We recently heard that one of our more enlightened customers (an acquisitive, dynamic American industrial conglomerate – market cap $30bn) call it ‘best-cost’ sourcing. They don’t refer to ‘low-cost’ sourcing because it misses too many other points. They focus on the total cost of doing business with us, rather than simply the purchase price.
Best-cost sourcing means they look at the additional cost of internal and external resources tied up in managing an extended supply chain. They take into account the cost of bloated finished good stock, the journey from supplier to customer, and the time spent in their warehouses, where it’s often comfortingly referred to as a safety buffer, like some old, friendly station master making sure everything runs smoothly. They count the cost of dealing with down-time (where critical parts are missing because of delays at customs or in loading) and they count the cost of physical returns (where the parts delivered are incorrectly coloured, shaped or configured). It can be a hassle calculating all of this, so the more sluggish purchasing departments will simply ignore it and present their credentials (for cost-saving) based on their PPVs (Purchasing Price Variance – price paid for the part in the UK, minus price paid for the part in their low-cost supplier’s country). That’s it, job done.
But these lethargic, introverted purchasing teams haven’t worked out that:
1 – Low-cost economies have themselves developed into attractive markets for the best of their indigenous supply base; the best low-cost suppliers are no longer waiting to be beaten over the head on price in transactions with their (high-cost?) customers in different time zones, who don’t speak their language. They’ve moved on to working with local customers in fast-growing local markets.
2 – European buyers have therefore been left to deal with less sophisticated, second- and third-tier low-cost suppliers who are just as willing to, but less capable of, delivering the same quality on time.

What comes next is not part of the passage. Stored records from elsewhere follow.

B 0 19.35 20.55
Hf 1.577 17.532 20.751
B 0 15.565 20.952
Hg 0 7.097 21.433
B 1.577 15.094 21.615
Hf 0 13.287 21.826
B 1.577 11.341 22.004
B 0 10.882 22.69
Hf 1.577 9.22 23.001

A (01-13) slab (40 B, 24 Hf and 8 Hg atoms), relaxed in r2SCAN with the first 31 atoms held:
72
Lattice="3.1548 0 0 -1.5774 25.8784 0 0 0 25.8362" pbc="T T F"
Hf 1.577 2.504 10.878
B 1.577 8.035 10.952
B 0 4.443 11.191
Hf 0 9.9 11.289
Hg 1.577 12.477 11.389
Hg 0 15.132 11.462
Hf 1.577 17.709 11.562
B 1.577 23.166 11.66
B 0 19.574 11.899
Hf 0 25.105 11.973
B 1.577 4.733 12.054
B 0 1.154 12.289
Hf 0 6.672 12.367
B 1.577 8.601 12.683
B 1.577 19.873 12.76
Hf 0 21.803 13.075
B 1.577 1.442 13.153
B 1.577 23.741 13.388
Hf 0 3.369 13.47
B 0 8.9 13.543
B 1.577 5.309 13.782
Hf 1.577 10.766 13.88
Hg 0 13.343 13.98
Hg 1.577 15.997 14.054
Hf 0 18.574 14.154
B 0 24.031 14.252
B 1.577 20.44 14.491
Hf 0 0.092 14.564
B 0 5.599 14.646
B 1.577 2.019 14.881
Hf 1.577 7.537 14.959
B 1.577 7.089 7.816
Hf 0 20.161 7.998
B 0 7.226 8.302
B 1.577 21.939 8.307
Hf 0 1.713 8.372
Hg 0 11.716 8.522
Hg 1.577 14.358 8.451
B 1.577 3.46 8.681
Hf 1.577 9.169 8.745
Hf 0 16.883 9.012
B 0 22.316 9.01
B 1.577 18.744 9.307
B 0 3.838 9.414
Hf 1.577 24.197 9.424
B 1.577 0.283 9.694
Hf 1.577 5.761 9.735
B 0 7.755 10.086
B 0 19.029 10.166
B 0 0.587 10.542
Hf 1.577 20.933 10.53
B 0 22.872 10.811
B 0 9.451 15.282
B 0 20.714 15.355
Hf 1.577 22.693 15.697
B 0 2.299 15.76
B 0 24.607 16.005
Hf 1.577 4.289 16.09
B 1.577 9.741 16.139
B 0 6.206 16.434
Hf 0 11.6 16.432
Hf 1.577 19.306 16.698
B 1.577 24.964 16.742
Hg 0 16.758 16.915
Hg 1.577 14.123 16.993
Hf 1.577 0.834 17.132
B 0 21.244 17.14
B 1.577 6.57 17.167
Hf 0 8.338 17.466
B 0 2.851 17.57
B 1.577 21.387 17.625
B 1.577 3.008 18.045

A (01-13) slab (40 B, 24 Hf and 8 Hg atoms), relaxed in r2SCAN with the first 28 atoms held:
72
Lattice="3.1548 0 0 -1.5774 25.8784 0 0 0 25.1309" pbc="T T F"
Hf 0 8.17 10.584
Hg 1.577 10.747 10.683
Hg 0 13.401 10.757
Hf 1.577 15.978 10.857
B 1.577 21.435 10.955
B 0 17.844 11.194
B 1.577 3.003 11.349
Hf 0 23.374 11.267
B 1.577 25.302 11.584
Hf 0 4.941 11.662
B 1.577 6.871 11.978
B 1.577 18.143 12.054
Hf 0 20.072 12.37
B 0 25.59 12.448
B 1.577 22.011 12.683
Hf 0 1.639 12.764
B 0 7.17 12.838
B 1.577 3.578 13.077
Hf 1.577 9.035 13.175
Hg 0 11.612 13.275
Hg 1.577 14.266 13.349
Hf 0 16.843 13.448
B 0 22.3 13.546
B 1.577 18.709 13.785
B 0 3.868 13.94
Hf 1.577 24.24 13.859
B 1.577 0.289 14.175
Hf 1.577 5.806 14.253
Hf 0 0.002 7.679
B 0 5.493 7.785
Hg 1.577 12.536 7.771
B 1.577 20.448 7.796
Hf 1.577 7.152 7.946
Hg 0 9.798 7.86
B 1.577 1.716 8.003
Hf 0 15.159 8.26
B 0 20.603 8.286
B 0 2.127 8.702
B 1.577 16.829 8.682
Hf 1.577 22.57 8.73
Hf 1.577 4.066 9.006
B 0 24.469 9
B 0 17.231 9.433
B 0 5.986 9.45
Hf 1.577 19.174 9.742
B 1.577 24.769 9.848
B 0 21.15 10.086
Hf 1.577 0.77 10.225
B 1.577 6.303 10.267
B 0 2.719 10.479
B 0 7.728 14.559
B 0 19.008 14.631
Hf 1.577 20.946 14.906
B 0 0.58 15.045
B 0 22.828 15.28
Hf 1.577 2.556 15.387
B 1.577 8.002 15.387
B 0 4.487 15.732
Hf 0 9.841 15.959
Hf 1.577 17.753 16.026
B 1.577 23.123 16.129
Hg 1.577 12.49 16.186
Hg 0 15.181 16.215
B 1.577 4.849 16.448
B 0 19.57 16.43
Hf 0 25.027 16.403
B 0 1.115 16.846
Hf 0 6.683 16.858
B 1.577 8.479 17.059
B 1.577 19.96 17.117
B 1.577 1.271 17.335
Hf 0 21.71 17.448

A (01-13) slab (40 B, 24 Hf and 8 Hg atoms), relaxed in r2SCAN:
72
Lattice="3.1548 0 0 -1.5774 25.8784 0 0 0 25.4425" pbc="T T F"
B 1.577 6.97 7.657
B 0 7.13 8.129
B 0 25.595 8.138
Hf 0 20.052 8.177
Hf 0 1.47 8.284
Hg 0 11.668 8.317
Hg 1.577 14.362 8.381
Hf 1.577 9.086 8.524
B 1.577 21.771 8.476
B 1.577 3.329 8.653
Hf 0 16.855 9.147
B 0 22.195 9.167
B 0 3.723 9.342
Hf 1.577 24.17 9.368
B 1.577 18.673 9.523
Hf 1.577 5.675 9.608
B 1.577 0.22 9.787
B 0 7.711 9.892
B 0 18.975 10.376
B 0 0.532 10.61
B 1.577 8.014 10.741
Hf 1.577 20.869 10.726
Hf 1.577 2.45 10.891
B 0 22.833 10.909
B 0 4.387 11.101
Hf 0 9.91 11.059
Hg 1.577 12.495 11.152
Hg 0 15.049 11.428
Hf 1.577 17.651 11.746
B 1.577 23.147 11.756
B 1.577 4.715 11.943
Hf 0 25.072 12.021
B 0 19.528 12.137
Hf 0 6.673 12.184
B 0 1.137 12.306
B 1.577 8.629 12.456
B 1.577 19.846 12.987
B 1.577 1.459 13.137
B 0 8.947 13.306
Hf 0 21.801 13.259
Hf 0 3.403 13.422
B 1.577 23.76 13.499
B 1.577 5.328 13.687
Hf 1.577 10.823 13.696
Hg 0 13.426 14.015
Hg 1.577 15.979 14.29
B 0 24.088 14.341
Hf 0 18.564 14.384
B 0 5.642 14.534
Hf 0 0.146 14.552
Hf 1.577 7.606 14.716
B 1.577 20.46 14.701
B 1.577 2.064 14.833
B 0 9.5 15.067
B 0 20.763 15.55
B 0 2.376 15.656
Hf 1.577 22.799 15.834
B 1.577 9.801 15.92
Hf 1.577 4.304 16.075
B 0 24.752 16.101
B 0 6.28 16.276
Hf 0 11.619 16.296
B 1.577 25.145 16.79
Hf 1.577 19.389 16.919
B 1.577 6.703 16.966
Hg 1.577 14.112 17.062
Hg 0 16.807 17.125
Hf 1.577 1.127 17.159
B 0 2.879 17.304
Hf 0 8.423 17.265
B 0 21.344 17.314
B 1.577 21.505 17.785

A (10-10) slab (40 B, 24 Hf and 8 Hg atoms), relaxed in r2SCAN with the first 30 atoms held:
72
Lattice="3.1548 0 0 0 24.5461 0 0 0 25.9285" pbc="T T F"
B 0 0 11.143
B 0 3.468 11.143
B 0 6.939 11.143
Hg 0 11.026 11.143
B 0 17.596 11.143
B 0 21.077 11.143
B 1.577 0 12.054
B 1.577 3.47 12.054
B 1.577 6.95 12.054
Hg 1.577 13.52 12.054
B 1.577 17.607 12.054
B 1.577 21.078 12.054
Hf 0 1.728 12.964
Hf 0 5.209 12.964
Hf 0 8.613 12.964
Hf 0 15.933 12.964
Hf 0 19.337 12.964
Hf 0 22.818 12.964
B 1.577 0 13.875
B 1.577 3.468 13.875
B 1.577 6.939 13.875
Hg 1.577 11.026 13.875
B 1.577 17.596 13.875
B 1.577 21.077 13.875
B 0 0 14.786
B 0 3.47 14.786
B 0 6.95 14.786
Hg 0 13.52 14.786
B 0 17.607 14.786
B 0 21.078 14.786
Hf 0 8.456 7.549
Hf 0 1.733 7.609
Hf 0 19.361 7.606
Hg 1.577 11.004 8.112
B 1.577 0.169 8.479
B 1.577 3.301 8.477
B 1.577 7.063 8.492
B 1.577 17.788 8.488
B 1.577 20.922 8.477
Hg 0 13.568 9.017
B 0 0.028 9.289
B 0 3.448 9.286
B 0 6.936 9.321
B 0 17.646 9.284
B 0 21.061 9.288
Hf 1.577 15.97 10.14
Hf 1.577 5.185 10.196
Hf 1.577 22.815 10.177
Hf 1.577 1.734 10.317
Hf 1.577 8.654 10.252
Hf 1.577 19.35 10.319
Hf 1.577 5.196 15.609
Hf 1.577 22.812 15.611
Hf 1.577 15.892 15.676
Hf 1.577 19.361 15.733
Hf 1.577 1.731 15.751
Hf 1.577 8.576 15.789
B 0 3.485 16.641
B 0 6.9 16.645
B 0 17.61 16.608
B 0 21.099 16.643
B 0 24.518 16.64
Hg 0 10.978 16.912
B 1.577 6.758 17.44
B 1.577 17.483 17.437
B 1.577 24.377 17.45
B 1.577 3.624 17.451
B 1.577 21.245 17.452
Hg 1.577 13.542 17.817
Hf 0 5.186 18.322
Hf 0 22.813 18.32
Hf 0 16.09 18.379

A (01-12) slab (40 B, 24 Hf and 8 Hg atoms), relaxed in r2SCAN with the first 33 atoms held:
72
Lattice="3.1548 0 0 0 25.147 0 0 0 28.0643" pbc="T T F"
B 0 19.154 11.677
B 1.577 22.751 11.81
B 1.577 4.771 12.08
B 0 8.368 12.212
Hf 0 24.648 12.32
B 1.577 19.363 12.564
Hf 1.577 10.188 12.74
B 1.577 1.386 12.834
B 0 4.97 12.969
Hg 0 12.741 13.105
Hf 0 21.249 13.077
Hf 1.577 6.866 13.48
Hg 1.577 15.374 13.452
B 1.577 23.146 13.588
B 0 1.583 13.723
Hf 0 17.927 13.816
B 0 8.752 13.993
Hf 1.577 3.467 14.236
B 1.577 19.748 14.344
B 0 23.345 14.476
B 0 5.364 14.747
B 1.577 8.961 14.879
Hf 1.577 0.095 14.987
B 0 19.957 15.231
Hf 0 10.782 15.407
B 0 1.979 15.501
B 1.577 5.563 15.636
Hf 1.577 21.843 15.744
Hg 1.577 13.335 15.772
Hf 0 7.46 16.147
Hg 0 15.968 16.119
B 0 23.739 16.255
B 1.577 2.176 16.39
B 1.577 0.361 7.805
B 0 0.49 8.31
Hf 1.577 5.774 8.262
B 1.577 21.996 8.584
B 0 7.476 8.769
Hf 1.577 2.374 8.951
B 0 22.08 9.096
B 0 4.234 9.43
B 1.577 7.798 9.492
Hf 1.577 24.07 9.637
Hf 0 9.558 10.091
B 0 0.834 10.158
Hg 1.577 12.148 10.159
B 1.577 4.436 10.302
Hg 0 14.82 10.421
Hf 1.577 20.647 10.478
Hf 0 6.265 10.869
B 0 22.544 10.922
B 1.577 1.025 11.036
Hf 1.577 17.307 11.227
B 1.577 8.163 11.34
Hf 0 2.903 11.581
Hf 1.577 18.523 16.496
B 1.577 9.374 16.68
Hf 0 4.021 16.853
B 0 20.365 17.015
B 1.577 23.963 17.127
Hf 0 0.666 17.546
B 1.577 5.927 17.48
B 0 9.686 17.474
B 1.577 20.555 17.899
B 0 6.048 17.984
Hf 1.577 11.293 18.081
Hf 0 22.454 18.366
Hg 0 13.831 18.822
Hg 1.577 16.503 19.028
Hf 0 19.087 19.127
B 1.577 20.971 19.712
B 0 21.073 20.22

A (01-12) slab (40 B, 24 Hf and 8 Hg atoms), relaxed in r2SCAN with the first 30 atoms held:
72
Lattice="3.1548 0 0 0 25.147 0 0 0 25.3968" pbc="T T F"
B 0 18.769 10.65
Hf 0 9.595 10.827
B 0 0.792 10.92
B 1.577 4.376 11.056
Hg 1.577 12.148 11.191
Hf 1.577 20.656 11.163
Hg 0 14.78 11.538
Hf 0 6.272 11.566
B 0 22.552 11.674
B 1.577 0.989 11.81
Hf 1.577 17.333 11.903
B 1.577 8.159 12.079
Hf 0 2.874 12.323
B 0 19.154 12.431
B 1.577 22.751 12.563
B 1.577 4.771 12.834
B 0 8.368 12.966
Hf 0 24.648 13.074
B 1.577 19.363 13.317
Hf 1.577 10.188 13.494
B 1.577 1.386 13.587
B 0 4.97 13.722
Hf 0 21.249 13.83
Hg 0 12.741 13.858
Hf 1.577 6.866 14.233
Hg 1.577 15.374 14.205
B 1.577 23.146 14.341
B 0 1.583 14.476
Hf 0 17.927 14.57
B 0 8.752 14.746
B 1.577 3.632 7.833
B 0 7.289 7.776
Hf 0 23.502 7.854
Hf 1.577 8.921 8.125
B 1.577 18.291 8.095
B 0 3.766 8.307
Hg 0 11.535 8.283
B 1.577 0.048 8.35
Hg 1.577 14.224 8.499
Hf 0 20.008 8.495
Hf 1.577 5.782 8.83
Hf 0 16.823 9.049
B 1.577 21.962 9.014
B 0 0.345 9.117
B 0 7.592 9.488
Hf 1.577 2.206 9.657
B 1.577 18.565 9.816
B 0 22.158 9.887
B 0 4.181 10.146
B 1.577 7.794 10.331
Hf 1.577 24.023 10.463
Hf 1.577 3.499 14.934
B 1.577 19.728 15.065
B 0 23.341 15.251
B 0 5.364 15.51
B 1.577 8.957 15.581
Hf 1.577 0.169 15.74
B 0 19.93 15.909
B 0 2.03 16.28
Hf 0 10.699 16.348
B 1.577 5.56 16.383
Hf 1.577 21.74 16.567
Hf 0 7.513 16.902
Hg 1.577 13.298 16.898
B 1.577 2.327 17.046
Hg 0 15.987 17.114
B 0 23.755 17.09
B 1.577 9.23 17.302
Hf 1.577 18.6 17.271
Hf 0 4.02 17.543
B 0 20.232 17.621
B 1.577 23.889 17.564

A (01-11) slab (40 B, 24 Hf and 8 Hg atoms), relaxed in r2SCAN:
72
Lattice="3.1548 0 0 -1.5774 24.6977 0 0 0 25.5865" pbc="T T F"
Hg 0 13.948 7.478
B 1.577 7.098 7.595
Hf 1.577 22.753 7.811
B 1.577 3.428 8.065
B 0 7.171 8.096
Hf 1.577 19.442 8.274
B 0 24.401 8.419
Hf 1.577 16.235 8.527
B 0 3.485 8.553
Hf 1.577 8.967 8.899
B 0 21.207 8.924
Hf 1.577 5.469 9.25
Hg 0 11.457 9.157
B 1.577 24.662 9.186
B 0 17.881 9.311
Hf 1.577 1.808 9.779
B 1.577 21.334 9.808
B 0 7.356 9.95
B 1.577 17.964 10.213
B 0 3.781 10.386
Hg 1.577 13.905 10.383
Hf 0 23.127 10.478
B 1.577 7.456 10.843
Hf 0 19.753 10.941
B 0 0.29 11.016
Hf 0 16.392 11.24
B 1.577 3.925 11.267
Hf 0 9.224 11.574
B 1.577 21.574 11.637
B 1.577 0.454 11.893
Hf 0 5.821 11.948
B 1.577 18.128 12.044
Hg 1.577 11.701 12.269
Hf 0 2.32 12.451
B 0 21.714 12.529
B 1.577 7.661 12.643
B 0 18.246 12.943
B 1.577 4.192 13.057
Hf 1.577 23.587 13.135
Hg 0 14.206 13.318
B 0 7.778 13.543
Hf 1.577 20.086 13.638
B 1.577 0.755 13.694
B 0 4.332 13.95
Hf 1.577 16.682 14.013
Hf 1.577 9.514 14.346
B 0 21.982 14.32
B 0 0.919 14.57
Hf 1.577 6.154 14.645
B 0 18.451 14.744
Hf 1.577 2.779 15.109
Hg 0 12.001 15.203
B 1.577 22.126 15.2
B 0 7.943 15.374
B 1.577 18.551 15.637
B 0 4.573 15.779
Hf 0 24.099 15.808
B 1.577 8.026 16.276
Hf 0 20.438 16.337
B 0 1.244 16.401
Hg 1.577 14.45 16.429
B 1.577 4.7 16.662
Hf 0 16.94 16.687
B 1.577 22.422 17.033
Hf 0 9.672 17.06
B 1.577 1.505 17.167
Hf 0 6.465 17.312
B 1.577 18.735 17.491
B 0 22.479 17.522
Hf 0 3.154 17.776
B 0 18.809 17.992
Hg 1.577 11.959 18.109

They’ll make all the right noises when a foreign buyer turns up needing large quantities of this or that, but the problem is that having been abandoned all those years ago, the local manufacturing supply base (particularly in the UK, but also in Western Europe in general) is a shadow of its former self. However, we believe the investment we’ve made at Goodfish will lead the return of this work to the UK. This is why we say, Manufacturing’s Coming Home.